Question

One end of a spring is fixed to the ceiling and other end is attached to a block. The block is released when spring is relaxed. The product of time period and amplitude is 8 S.I. units. Spring is cut in two equal parts and the two parts are attached to the block as shown in figure. The block is released when both springs are relaxed.
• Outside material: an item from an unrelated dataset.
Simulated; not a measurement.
{"formula": "BaTi4O9", "space_group": "Pmmn", "property": "point defect", "of": {"defect": "interstitial Ti"}, "method": {"name": "r²SCAN supercell at one k-point, searched from several starting structures in PBEsol, corrected for its size, and set against HSE06's band edges, with the energies of the states that are stable or nearly so from a larger supercell of 224 atoms", "program": "VASP 6.6.1, with our DFT code for the band edges and the permittivity, and pydefect 0.10.1 for the correction", "known_error": "This sort of defect wasn't checked systematically, but donors' levels deeper than 0.1 eV were 0.4 eV from measured ones on average, and anion vacancies' 0.6 eV; formation energies were 0.5 eV off for Schottky and Frenkel pairs, nearly all in halides, and a like calculation of neutral oxygen vacancies was 0.8 eV off; those tests had no larger supercell."}, "notes": ["Charges from +4 to 0 were calculated, in a supercell of 112 atoms whose images lie 9.9 Å apart. There, at one mean-value k-point, away from Γ, VASP relaxed 36 defect structures with PBEsol, and then, with r²SCAN, the best at each charge that the defect held. A relaxation stops, often at its first step in the second functional, once it is predicted to gain under 4 meV more in the first or 8 meV in the second, and that gain is counted. One that runs out of steps may have up to 50 meV left. The size correction (after Kumagai and Oba) uses a static permittivity of 37 to 57 by axis.", "The remaining notes are on the crystal's structure and ground state.", "In a wide-gap oxide of Ti, V, Nb, Ta, Mo or W, the gap in r²SCAN is typically 0 to 15% below the measured edge of absorption, by our tests."], "caution": "Some of these results are doubtful; see the notes after them.", "structure": {"origin_choice": 2, "cell": {"a": 3.786, "b": 14.571, "c": 6.323}, "sites": [["Ba", "2a", 0.25, 0.25, 0.2118], ["Ti", "4e", 0.25, 0.538, 0.695], ["Ti", "4e", 0.25, 0.6284, 0.248], ["O", "2b", 0.25, 0.75, 0.1604], ["O", "4e", 0.25, 0.0104, 0.3485], ["O", "4e", 0.25, 0.0994, 0.7593], ["O", "4e", 0.25, 0.5956, 0.938], ["O", "4e", 0.25, 0.6511, 0.5431]], "relaxed_in": "r²SCAN", "starting_structure": "a calculated one from the Materials Project"}, "values": {"host_band_gap_eV": 4.43, "stable_charges": [4, 3, 2, 1, 0], "further_charges_may_be_stable": true, "transition_levels": [{"charges": "+4/+3", "above_valence_band_eV": 3.21, "below_conduction_band_eV": 1.22}, {"charges": "+3/+2", "above_valence_band_eV": 3.47, "below_conduction_band_eV": 0.96}, {"charges": "+2/+1", "above_valence_band_eV": 3.77, "below_conduction_band_eV": 0.67}, {"charges": "+1/0", "above_valence_band_eV": 3.82, "below_conduction_band_eV": 0.61}], "formation_energy_with_fermi_level_at_valence_band_top_eV": {"+4": -12.22, "+3": -9.01, "+2": -5.54, "+1": -1.77, "0": 2.05}, "formation_energy_with_fermi_level_in_mid_gap_eV": -3.35, "growth_for_these_energies": {"favours_the_defect": "most", "chemical_potentials_from_elements_at_0_K_eV": {"Ti": -2.41}, "in_equilibrium_with": ["the phases into which the crystal would decompose, in its place", "solid Ba₂Ti₉O₂₀ from the Materials Project", "solid Ba₄Ti₁₃O₃₀ from the Materials Project", "solid Ba₃Ti₂₀O₄₀ from the Materials Project"]}, "opposite_growth": {"chemical_potentials_from_elements_at_0_K_eV": {"Ti": -7.79}, "in_equilibrium_with": ["the phases into which the crystal would decompose, in its place", "O₂ gas at 1000 K and 1 bar", "solid Ba₂Ti₉O₂₀ from the Materials Project", "solid Ba₄Ti₁₃O₃₀ from the Materials Project"], "adds_to_formation_energy_eV": 5.39}, "unpaired_electrons": {"+4": 0, "+3": 1, "+2": 2, "+1": 1, "0": 0}, "capture_of_a_carrier": {"charge_before": 3, "captures": "hole", "zero_phonon_line_eV": 3.21, "relaxation_energy_eV": 0.84, "mean_phonon_energy_meV": 77, "huang_rhys_factor": 11.0, "classical_barrier_to_nonradiative_capture_eV": 1.66, "emission_peak_if_radiative_eV": 2.37, "emission_width_at_300_K_eV": 0.63}}, "ground_state": {"method": "r²SCAN", "program": "our DFT code", "energy_above_hull_meV_per_atom": 9, "magnetic_order": "none"}, "notes_on_the_results": {"notes": ["Aligned by the mean electrostatic potential, HSE06's valence-band top lies 0.67 eV below r²SCAN's, and its conduction-band bottom 0.55 eV above r²SCAN's, whose gap is 3.21 eV with the supercell's settings. Unless it is said below, a deep level stays put while those edges move, so its depth changes by that edge's shift.", "With r²SCAN, VASP also relaxed the states that are stable or nearly so in a larger supercell, of 224 atoms whose images lie 14.7 Å apart, and corrected them likewise. That changed their energies by −0.12 eV at +4, −0.06 eV at +3, +0.01 eV at +2, −0.01 eV at +1 and −0.02 eV at 0. The results include those changes, while the structures, the relaxation that follows a capture and any other state's energy are the first cell's. Counting from the valence-band top, the first cell alone gave (+4/+3) at 3.16 eV; (+3/+2) at 3.40 eV; (+2/+1) at 3.79 eV; (+1/0) at 3.82 eV. A still larger cell might move the formation energy by up to as much again, either way.", "At a charge of +4, it has 5 O at 1.83 to 1.97 Å. At a charge of +3, with one unpaired electron and 86% of the atoms' spin on three Ti, it has 5 O at 1.84 to 1.99 Å. At a charge of +2, with two unpaired electrons and 61% of the atoms' spin on two Ti, it has 5 O at 1.92 to 2.04 Å. At a charge of +1, with one unpaired electron and 78% of the atoms' spin on two Ti, it has 5 O at 1.92 to 2.05 Å. At a charge of 0, it has 5 O at 1.98 to 2.09 Å.", "These energies put the crystal 9 meV per atom above its competing phases of other formulas, which is within the functional's error, so it is taken as level with them, which narrows the chemical potentials' range or fixes them. From its element at 0 K, whatever else that would form, it costs 2.41 eV less.", "At a charge of +3 the defect can capture a hole from the valence-band top, which frees 3.21 eV. The atoms then move, by 1.8 amu^½ Å in mass-weighted distance, and give 0.84 eV to phonons, so the emission peaks at 2.37 eV. Of that relaxation, 0.29 eV is the correction for the cell's size, mostly for the ions' polarisation beyond it. The motion and its forces are only those within the cell. By the forces that set off that motion, the phonons' mean energy is 77 meV, and so the Huang–Rhys factor is 11. That makes the band 0.60 eV wide at half its height in the cold, and 0.63 eV at 300 K. The two states' parabolas cross 1.7 eV up, which is the classical barrier to capture without light. Any error in HSE06's gap passes into these energies. Stiff modes rule the phonons' mean energy, so the Huang–Rhys factor is a lower bound. This isn't the light of a transition within Ti's own d or f shells, which wasn't calculated. The hole is taken from its band's edge, though by this method it first traps itself in this crystal, by 0.71 eV, which would lower the zero-phonon line by as much. In our tests in GaN, this method's emission peaks were 0.15 to 0.9 eV too low.", "Where Ti has a partly filled d or f shell, its levels are less sure, since r²SCAN misplaces such a shell. No run was made at a negative charge, since the search stops where PBEsol shows no level of the defect's own for more electrons, so such a state isn't ruled out.", "O₂ is taken as no richer than at 1000 K and 1 bar, and all else is at 0 K. With the Fermi level less than 3.05 eV above the valence-band top its energy is below zero, so it would form until it had pushed the Fermi level back.", "The charge +1 is stable by only 0.03 eV, which is within this method's error, so it may not be stable at all. Each charge's spin was chosen at a k-point that splits degenerate levels, and in PBEsol unless another came close there, so a higher one may be the true one. Only its likeliest places were calculated, so a lower one may have been missed. Only the nearest neighbours are listed, so longer bonds may be left out. In such a compound of Ti, HSE06's gap may be too wide as well as too narrow, and the levels' depths err with it. The edges' error also passes into the formation energies of charged states, and of those with a shallow or localised carrier."]}, "run_times": {"this_property": ["Our DFT code, r²SCAN single point (28 atoms, 24 k-points): 21 s on 4 vCPUs (AMD EPYC).", "Our DFT code, HSE06 single point with band energies (28 atoms, 18 k-points, bands at 8 k-points): 3.5 min on 16 vCPUs (AMD EPYC).", "Our DFT code, r²SCAN single point with band energies (28 atoms, 64 k-points, bands at 4 k-points): 36 s on 4 vCPUs (AMD EPYC).", "Our DFT code, r²SCAN DFPT Γ-point phonons, permittivity and Born charges with their ground state (28 atoms, 24 k-points, further k-points of its own for the field's response): 1.8 min on 16 vCPUs (Intel Xeon).", "pydefect, finite-size charge corrections, 37 runs: 2 to 5 s each on 4 vCPUs, summing to 1.7 min.", "Its runs, timed or not, include those on the perfect crystal, and any on an element, but not those behind its hull of competing phases."]}}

Now find the product of time period and amplitude in S.I. units.

• A. 2
• B. 1
• C. 4
• D. 8

Answer 1

Answer: (D)

8

Answer 2

Let the original spring constant be $k$. The time period is $T_1 = 2\pi \sqrt{\frac{m}{k}}$ and the amplitude is $A_1 = \frac{mg}{k}$. We are given $T_1 \times A_1 = 8$. When the spring is cut into two equal parts, each part has a spring constant of $2k$. When attached in series, the effective spring constant $k_{eff}$ is given by $\frac{1}{k_{eff}} = \frac{1}{2k} + \frac{1}{2k} = \frac{1}{k}$, so $k_{eff} = k$. The new time period is $T_2 = 2\pi \sqrt{\frac{m}{k_{eff}}} = 2\pi \sqrt{\frac{m}{k}} = T_1$. The new amplitude is $A_2 = \frac{mg}{k_{eff}} = \frac{mg}{k} = A_1$. Therefore, $T_2 \times A_2 = T_1 \times A_1 = 8$.